The statue is symbolic of the towers of lilies carried by the people of Nola to honor their bishop, St. Paulinus, upon his return to the village in the fifth century. According to the story, the town was attacked by a North African tribe and its children were enslaved.

Paulinus offered himself to the town’s captors as a slave in place of a young boy, the only son of a widow. A sultan in present-day Turkey heard of Paulinus’ act and moved to have him and the children of Nola rescued by boat and brought back to their village.

In the centuries that followed, the people of Nola re-enacted Paulinus’ return through dances of their own Giglio and Boat. The custom was then brought to America and Williamsburg by immigrants who crossed the Atlantic Ocean from Nola 125 years ago.

The first Dance of the Giglio and Boat will take place on Sunday afternoon, July 8, at 1 p.m. A nighttime dance will occur three days later on Wednesday, July 11, at 8 p.m., followed by the third and final dance on Sunday, July 15, at 1 p.m.

Glendale resident Vinnie Occhiuto, who served as the lead capo of last year’s dance, will once again serve in that position for this year’s celebration. During the dance, the Giglio tower is turned, swayed and bobbed 25 times, with each movement lasting between three and five minutes.

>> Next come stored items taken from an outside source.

[r²SCAN] La15Pt44B16 (lanthanum platinum boride) (#123): volume = 17 Å³ per atom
## TiTaRe4 (F-43m)
SevenNet-0 (machine-learned potential) results
volume: 16.5 Å³/atom

## Ca2PdAu3In2 (P3m1), at 2 GPa
LDA results
volume: 20.2 Å³/atom

## hexagonal FeIr<sub>3</sub> (P6<sub>3</sub>/mmc)
MACE-MPA-0 (machine-learned potential) results
remark: not the ground state
volume: 13.9 Å³/atom

## orthorhombic ZrSeTe (I2<sub>1</sub>2<sub>1</sub>2<sub>1</sub>)
r²SCAN results
volume: 38.0 Å³/atom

Computed values

At the r2SCAN meta-GGA level, Mg₅Rh₂ (space group Ibam) shows a ħω_p (intraband, unscreened) of 4.97 eV, a minimum principal-axis bare plasma energy ħω_p,min of 4.65 eV, a first (lowest) plasmon energy of 12.11 eV, a −ε1/ε2 at 633 nm of 0.73, an αs (opaque sample) of 31 % and a visible light transmission (VLT) through a 10 nm film of 30 %. At the r²SCAN+rVV10 level, Ba₃O₂Cl₂ (space group C2/m) shows an energy separation between the two highest valence bands of 0.53 eV.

According to r2SCAN+SOC, the (110) surface of RuRhPt2Al4 (space group P4mm, tetragonal) (d_slab = 4.3 Å) has a work function φ of 4.9 eV. According to DFT (PBEsol), the (101) surface of CaAgF4 (space group I41/a, tetragonal) (d_slab = 9.9 Å) has a work function φ of 6.9 eV. At the DFT (PBEsol) level, the (100) surface of Au4Ag5In (space group C2/m, monoclinic) (d_slab = 21.7 Å) (remark: doubtful: the k-mesh, or the interpolation on it, may be too coarse) shows a work function φ of 4.6 eV. According to BEEF-vdW, the (010) surface of Bi2InSbTe6 (space group Imm2, orthorhombic) (d_slab = 6.3 Å) has a work function φ of 4.3 eV. At the optB88-vdW level, the (11-20) surface of HfZrB4 (space group P6/mmm) (6.3 Å film) shows a work function φ of 4.4 eV. At the DFT (PBEsol) level, the (100) surface of In3AsSb2 (space group Cmc21, orthorhombic) (d_slab = 8.7 Å) shows a work function φ of 4.3 eV. According to DFT (r2SCAN), the (111) surface of Co8N (space group Fm-3m) (4.1 Å film) (remark: doubtful) has a work function φ of 5.1 eV. According to DFT (r2SCAN), the (11-20) surface of BaLaPd2Sb2 (space group P-3m1, trigonal) (d_slab = 4.6 Å) has a work function φ of 4.2 eV. At the BLYP level, the (110) surface of La3FeC3 (space group Cmcm, orthorhombic) (d_slab = 13.4 Å) shows a work function φ of 1.6 eV. At the hybrid DFT (HSE06) level, the (100) surface of Mg2Ru2P (space group P4/mbm, tetragonal) (d_slab = 9.0 Å) (remark: doubtful: the k-mesh, or the interpolation on it, may be too coarse) shows a work function φ of 3.3 eV. At the DFT (r2SCAN) level, the (010) surface of La3Pt4Ge2 (space group C2/m, monoclinic) (d_slab = 4.3 Å) shows a work function φ of 3.3 eV. At the hybrid DFT (HSE06) level, the (110) surface of TaCuZn2 (space group P4mm, tetragonal) (d_slab = 7.9 Å) shows a work function φ of 4.3 eV. According to r2SCAN+rVV10, the (010) surface of marcasite-type OsTe2 (d_slab = 9.6 Å) has a work function φ of 4.9 eV. At the hybrid DFT (HSE06) level, a (10-11) slab of Ta6Al7 (roughly 13 Å in thickness, outermost Al sites occupied by Ge) shows a work function φ of 3.9 eV. According to SOGGA, a sheet of ZrSnS2Te2 (space group Pm) (5 layers) (remark: doubtful) has a work function φ of 5.5 eV. At the r2SCAN+rVV10 level, the (11-20) surface of Pd2Ni2AgIn5 (space group P3m1, trigonal) (d_slab = 8.8 Å) shows a work function φ of 4.6 eV.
Simulation summary

DFT-PBEsol gives C4 Hf1 Nb2 Ti1 (C2/m) (-1.2% biaxial strain in the (001) plane) an average volume per atom of 10.8 Å^3/atom.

Task: estimate the r2SCAN+rVV10 result for amorphous Zr85Ta9Si6 oxide (remark: a learned potential made the glass; this method failed its lab check; its conductivities tend to be low).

Local children will also dance a smaller version of the Giglio and Boat on two consecutive Friday nights, July 6 and July 13.

As for the feast, the celebration begins next Thursday night with a Coronation Mass at Our Lady of Mount Carmel Church at 6 p.m., followed immediately thereafter by a candlelight procession. The feast will conclude on Monday, July 16, the feast day of Our Lady of Mount Carmel, with processions at 11 a.m. and 4 p.m.